Two-step diagonally-implicit collocation-based methods for Volterra Integral Equations

It is the purpose of this talk to introduce a family of diagonally–implicit continuous methods for the numerical integration of Volterra Integral Equations, which are obtained as a modification of the class of two-step collocation methods introduced in [1, 2]. The derived methods result from the choice of suitable conditions to be satisfied by the collocation polynomial and from the application of special quadrature formulae for the approximation of the increment term, in such a way that the coefficient matrix of the nonlinear system for the computation of the internal stages is lower triangular. The constructed methods have an high uniform order of convergence together with strong stability properties (e.g A-stability). Moreover, the structured shape of the coefficient matrix can be suitably exploited in order to get an efficient implementation in a parallel environment.
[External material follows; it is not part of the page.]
clean boundary has 0.7 fΩ m² in r²SCAN. From its start at the searched site the grains slid by 0.2 Å, and neighbours' distances changed by up to 0.9 Å. So the boundary has changed its form, and the added resistance includes that. In r²SCAN and PBEsol and LAK this cell or the clean one lacks the second, refined self-consistent run, so their difference is less sure.", "r²SCAN": 1.01, "PBEsol": 0.983, "LAK": 1.06}, {"member": "H as an interstitial", "note": "The clean boundary has 0.7 fΩ m² in r²SCAN. In r²SCAN and PBEsol and LAK this cell or the clean one lacks the second, refined self-consistent run, so their difference is less sure.", "r²SCAN": 0.082, "PBEsol": 0.078, "LAK": 0.078}, {"member": "Mn in place of Al", "r²SCAN": 0.638, "PBEsol": 0.705, "LDA": 0.703}, {"member": "Mn in place of Ni", "r²SCAN": 0.752, "PBEsol": 0.525, "LDA": 0.428}, {"member": "N as an interstitial", "note": "The clean boundary has 0.7 fΩ m² in r²SCAN. In r²SCAN and PBEsol and LAK this cell or the clean one lacks the second, refined self-consistent run, so their difference is less sure.", "r²SCAN": 0.318, "PBEsol": 0.305, "LAK": 0.322}, {"member": "Ni in place of Al", "note": "The clean boundary has 0.7 fΩ m² in r²SCAN. In r²SCAN and PBEsol and LAK this cell or the clean one lacks the second, refined self-consistent run, so their difference is less sure.", "r²SCAN": 0.56, "PBEsol": 0.543, "LAK": 0.592}, {"member": "O as an interstitial", "note": "The clean boundary has 0.7 fΩ m² in r²SCAN. In r²SCAN and PBEsol and LAK this cell or the clean one lacks the second, refined self-consistent run, so their difference is less sure.", "r²SCAN": 0.231, "PBEsol": 0.215, "LAK": 0.248}, {"member": "P in place of Al", "note": "The clean boundary has 0.7 fΩ m² in r²SCAN. In r²SCAN and PBEsol and LAK this cell or the clean one lacks the second, refined self-consistent run, so their difference is less sure.", "r²SCAN": 0.803, "PBEsol": 0.724, "LAK": 0.799}, {"member": "P in place of Ni", "note": "The clean boundary has 0.7 fΩ m² in r²SCAN. From its start at the searched site the grains slid by 2.4 Å, and neighbours' distances changed by up to 2.4 Å. So the boundary has changed its form, and the added resistance includes that. In r²SCAN and PBEsol and LAK this cell or the clean one lacks the second, refined self-consistent run, so their difference is less sure.", "r²SCAN": 0.336, "PBEsol": 0.288, "LAK": 0.359}, {"member": "S in place of Al", "note": "The clean boundary has 0.7 fΩ m² in r²SCAN. From its start at the searched site the grains slid by 1.0 Å, and neighbours' distances changed by up to 1.2 Å. So the boundary has changed its form, and the added resistance includes that. In r²SCAN and PBEsol and LAK this cell or the clean one lacks the second, refined self-consistent run, so their difference is less sure.", "r²SCAN": 1.07, "PBEsol": 0.922, "LAK": 1.22}, {"member": "S in place of Ni", "note": "The clean boundary has 0.7 fΩ m² in r²SCAN. From its start at the searched site the grains slid by 0.2 Å, and neighbours' distances changed by up to 1.6 Å. So the boundary has changed its form, and the added resistance includes that. The guests push the grains 1.6 Å further apart, so they may have parted them, and no method here has dispersion. In r²SCAN and PBEsol and LAK this cell or the clean one lacks the second, refined self-consistent run, so their difference is less sure.", "r²SCAN": 4.95, "PBEsol": 3.98, "LAK": 5.84}, {"member": "Si in place of Al", "note": "The clean boundary has 0.7 fΩ m² in r²SCAN. In r²SCAN and PBEsol and LAK this 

can give false etching), and the face keeps its structure. In a cycle, residues stay on top and block the face, and a solid that their chemical potentials favour is only noted. The precursor was also run by itself, on the steps that all its cycles on this face share, and once more with its metal's carbides, nitrides, oxides and phosphides free to grow and one atomic layer of the film within reach. Any carbon of its own can also become graphite, with no barrier, in a third such run, and in no other. No other solid has a surface of its own, so the model can miss the growth of an oxide that ends a real window.", "crowding": "A fragment's binding weakens as in DFT's layers of it, or of one with the same two or more atoms other than H, and steeply beyond the densest, which a small cell can make too sharp for a large ligand. Any other, and NH3, is raised by the layer's spreading pressure times its van der Waals footprint, and if it's volatile by at most its binding. A gas with a calculated vapour pressure counts as volatile above 1e-4 Pa, a sharp switch that can itself set an onset. A metal complex's saddle is raised as its reactants are, and any other by the mean of its two sides. There are no hydrogen bonds between unlike species, so NH3 and H2O are hindered too much. In 267 of our rev-vdW-DF2 calculations of a fragment or a saddle in a layer of another, made after this rule was chosen, the mean rise was 0.60 eV, and 0.93 eV by this rule, whose mean error was 0.45 eV (68% of the rises' mean size). 67% of those layers were of O, H, NH or Cp, and 89% on pure metals. A full layer can jam, since a step's products need their whole size in it, which can give a false lack of growth. Growth can be very sensitive to those sizes: making one residue 7% smaller cut one cycle's a hundredfold, and giving fragments that differ only in H their own sizes, in place of one, moved some onsets by over 200 K, in several functionals alike. The model also assumes that H crowds only H, that bare metal atoms crowd only each other, that a co-reactant's own O, N, halogen, Si, B, Al or Zn species crowd only each other (but for O beside a halide or oxide precursor), and that all the rest crowd each other. In DFT's layers those groups do crowd each other. The assumption stands in for a real layer's defects and for reactions on top of it, so the groups' amounts can add up to more than a real face holds. One further run has a single group."}, "checks_against_measurements": ["This model missed our pass mark against published processes (70% of each outcome right, and temperatures within 50 K, better than guessing their median and 75% in order). So did an earlier version, whose cases guided its changes. It ran at its own doses, on flat faces, and is fitted to no case, but wasn't built blind to any. Growth counted, self-limited or not, at any temperature that the paper tried, unless one foreign solid stayed favoured. The figures are rev-vdW-DF2's. Its new cases are too few for a pass. Of 6 processes that grew the metal, it grew it in 3, but all of those are just old cases with one more dose. In 6 that grew an oxide or a nitride, it grew no metal, but nothing else either. For 7 precursors, its temperatures of decomposition were a mean 226 K from the published ones (43% of the absolute temperature; +162 K with its sign), or 123 K (24%; +37 K) if their carbon can become graphite, against 85 K for guessing their median. Many of the published ones are only upper bounds, and one is disputed. On the old cases, which are no test of the changes, it grew the metal in 19 of the 24 that did (RPBE in 4, and rev-vdW-DF2 in 1 if every adsorbate crowds every other), and wrongly in 3 of the 11 that didn't. It was off by 78 K (16%; +58 K) in 18 lowest reported temperatures of growth, against 47 K for guessing, and by 267 K (50%; +255 K) in 8 of decomposition, or 126 K (24%; +37 K) with graphite, against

We present the constructive technique, discuss the order of convergence and provide numerical experiments that confirm the theoretical expectations. References [1] Conte, D., Jackiewicz, Z., and Paternoster, B., Two-step almost collocation methods for Volterra integral equations, Appl. Math. Comput. 204 (2008), 839–853. [2] Conte, D. and Paternoster, B., Multistep collocation methods for Volterra Integral Equations, Appl. Numer. Math. 59 (2009), 1721–1736.